Main differences with classic object storage solutions (part 1)
It’s often a question we receive when we introduce and present our solution: “We understand object storage but what are your differentiators with others ?”
Let me first tell you that 2 populations exist, first a group who discovers Object Storage and wish to learn and understand more and second a group of people who are already familiar with the technology and wish to get the details and differences with other products.
To the 1st group, the answer is almost the same from all players, object storage is a technology that helps to build and run large data storage environments, facilitate scalability of the platform with no real limits, expose with object APIs and usually operate on commodity Linux servers at a reasonable cost. Many flavors exist just to say that some vendors offer the solution as just software or installed and sold as appliance.

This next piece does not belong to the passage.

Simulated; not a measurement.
{"formula": "BaCa3Al8", "space_group": "R3m", "property": "relaxed structure and formation energy", "method": {"name": "r²SCAN", "program": "dft", "known_error": "On alloys and other crystals with few anions or none in our tests, it missed measured formation enthalpies by 0.05 eV per atom and volumes by 1.5% on average. Its competing phases and elements may have used any of our builds. Put on one zero, their energies agreed within 0.13 meV per atom in nine of ten, but about one magnetic run in fifty ended in another state."}, "notes": ["A learned potential took the relaxation's first steps, and DFT finished it. No distortion of lower symmetry was looked for, except any that an order of spins or orbitals brings, so the crystal may be unstable against one.", "The hull is built from a list of measured and predicted phases of these elements, in the same method. Most of those were relaxed by a learned potential and then loosely by DFT, which in a few left the potential's cell as it was.", "The states at the Fermi level are averaged over about 0.1 eV.", "A label such as Ca1 counts that element's sites, in the structure's order.", "The formation energy is relative to bcc Ba, fcc Ca and fcc Al.", "Our list of phases has no other structure of this formula, so none was compared."], "values": {"formation_energy_eV_per_atom": -0.301, "energy_above_hull_meV_per_atom": 45, "cohesive_energy_eV_per_atom": 3.39, "band_gap_eV": 0.0, "states_at_fermi_level_per_eV_per_atom": 0.48, "unenhanced_sommerfeld_coefficient_mJ_per_K2_per_mol_of_atoms": 1.13, "density_g_per_cm3": 2.93, "volume_Å3_per_atom": 22.37, "magnetic_order": "none", "dimensions_of_bonding": 3, "is_polar": true, "nearest_neighbours_Å": {"Al–Al": 2.81, "Ca–Al": 3.29, "Ba–Al": 3.37}, "neighbours": {"Ba": "12 Al (3 at 3.37, 6 at 3.41 and 3 at 3.43 Å) and 4 Ca (3 at 3.53 and 1 at 3.55 Å)", "Ca1": "12 Al (3 at 3.29, 6 at 3.34 and 3 at 3.36 Å), 3 Ca at 3.52 Å and 1 Ba at 3.55 Å", "Ca2": "12 Al (3 at 3.31, 6 at 3.33 and 3 at 3.37 Å) and 4 Ca (1 at 3.49 and 3 at 3.52 Å)", "Ca3": "12 Al (3 at 3.37, 6 at 3.39 and 3 at 3.47 Å), 1 Ca at 3.49 Å and 3 Ba at 3.53 Å", "Al1": "6 Al (3 at 2.93 and 3 at 2.94 Å), 3 Ba at 3.37 Å and 3 Ca at 3.37 Å [icosahedron]", "Al2": "6 Al (3 at 2.81 and 3 at 2.83 Å) and 6 Ca (3 at 3.36 and 3 at 3.37 Å) [icosahedron]", "Al3": "6 Al at 2.81 to 2.94 Å, 4 Ca (1 at 3.31, 2 at 3.34 and 1 at 3.47 Å) and 2 Ba at 3.41 Å [icosahedron]", "Al4": "6 Al at 2.83 to 2.93 Å, 5 Ca (1 at 3.29, 2 at 3.33 and 2 at 3.39 Å) and 1 Ba at 3.43 Å [icosahedron]"}, "lowest_mixture_of_other_formulas": [{"formula": "CaAl2", "space_group": "Fd-3m", "share_of_atoms": 0.75, "formation_energy_eV_per_atom": -0.363, "structure_is_from": "the Materials Project"}, {"formula": "Ba21Al40", "space_group": "P31m", "share_of_atoms": 0.231, "formation_energy_eV_per_atom": -0.298, "structure_is_from": "the Materials Project"}, {"formula": "BaAl4", "space_group": "I4/mmm", "share_of_atoms": 0.019, "formation_energy_eV_per_atom": -0.28, "structure_is_from": "the Materials Project"}], "energy_above_that_mixture_meV_per_atom": 45}, "structure": {"cell": {"a": 5.743, "c": 28.19}, "sites": [["Ba", "3a", 0, 0, 0], ["Ca", "3a", 0, 0, 0.1258], ["Ca", "3a", 0, 0, 0.5005], ["Ca", "3a", 0, 0, 0.6242], ["Al", "3a", 0, 0, 0.3127], ["Al", "3a", 0, 0, 0.8125], ["Al", "9b", 0.1658, 0.8342, 0.3988], ["Al", "9b", 0.1673, 0.8327, 0.8936]], "relaxed_in": "r²SCAN", "before_relaxation": {"source": "a calculated one from the Alexandria database", "space_group": "R3m", "cell": {"a": 5.756, "c": 28.401}, "sites": [["Ba", "3a", 0, 0, 0], ["Ca", "3a", 0, 0, 0.1259], ["Ca", "3a", 0, 0, 0.5003], ["Ca", "3a", 0, 0, 0.6248], ["Al", "3a", 0, 0, 0.3131], ["Al", "3a", 0, 0, 0.8124], ["Al", "9b", 0.1658, 0.8342, 0.3989], ["Al", "9b", 0.1675, 0.8325, 0.8937]]}}, "notes_on_the_results": {"notes": ["The relaxed crystal is itself among the listed phases, one from Alexandria.", "No moments survive from a start with parallel spins."]}, "run_times": {"relaxation_and_ground_state": ["The learned potential PET-MAD, first guess at the structure, which DFT may not use (12 atoms): 16 s on 4 vCPUs (AMD EPYC).", "r²SCAN single point, 4 runs (12 atoms): from 5 s (108 k-points, light settings) to 21 s (392 k-points) on 4 vCPUs (AMD EPYC), summing to 55 s.", "r²SCAN relaxation (12 atoms, 196 k-points, 4 steps): 9 s on 16 vCPUs (AMD EPYC).", "r²SCAN single point with band energies (12 atoms, 196 k-points, bands at 98 k-points): 14 s on 16 vCPUs (AMD EPYC).", "Together these used 11 vCPU-minutes."]}}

For the 2nd group, it’s a bit different as they understand the basic definition and for some of them already experienced some products. Questions are then really precise. Among them the main point is around scalability, SLA consistency and some potential impact on the service delivered by the platform. We understand that these points can create some issues for classic object storage solutions that are based on a DHT / Consistent-Hashing based scheme for data placement. For OpenIO, this is pretty simple as the design chosen almost 10 years ago has integrated and anticipated this potential future issue.
So what is the problem ? In fact, with these traditional object storage, every time a change occurs in the topologies, the system reacts and triggers a rebalance mechanism to reflect the new address scheme and satisfy the protection policy. The result is obvious, there is an impact on the service delivered by the platform. We can easily understand that the platform must provide a transparent and automatic protection but how to reduce or even make this fully transparent for the platform. Some people will argue that this is a key attribute of an autonomous platform. Two alternatives for such approaches, first, you give a very low priority to the rebalance mechanism, it will last longer and data could be exposed to a new or second failure and again add a new load for recovery or second, you give to the rebalance a very high priority to reduce data failure exposure and allow limited amount of time with mixed internal workload: workload to serve data for the service the platform was defined to plus the workload for cluster health.
OpenIO engineers have made some choices to avoid unnecessary rebalance. When you add servers, these servers will receive new data, they’re integrated to the data placement scheme. With this approach, the service platform can be considered and deployed for demanding environments and satisfy strict SLA requirements. It is perfectly illustrated by large email storage deployments made in France for the 2 main telco operators supporting multi dozens millions of users. Of course, it a rebalance is needed, OpenIO can trigger one. Other products don’t have the choice, OpenIO has these 2 methods ready, proven and deployed at large scale.
So when you select an object storage, please ask this question: “How does the cluster react when servers are added ?” Very simple request and you’ll get where the product is.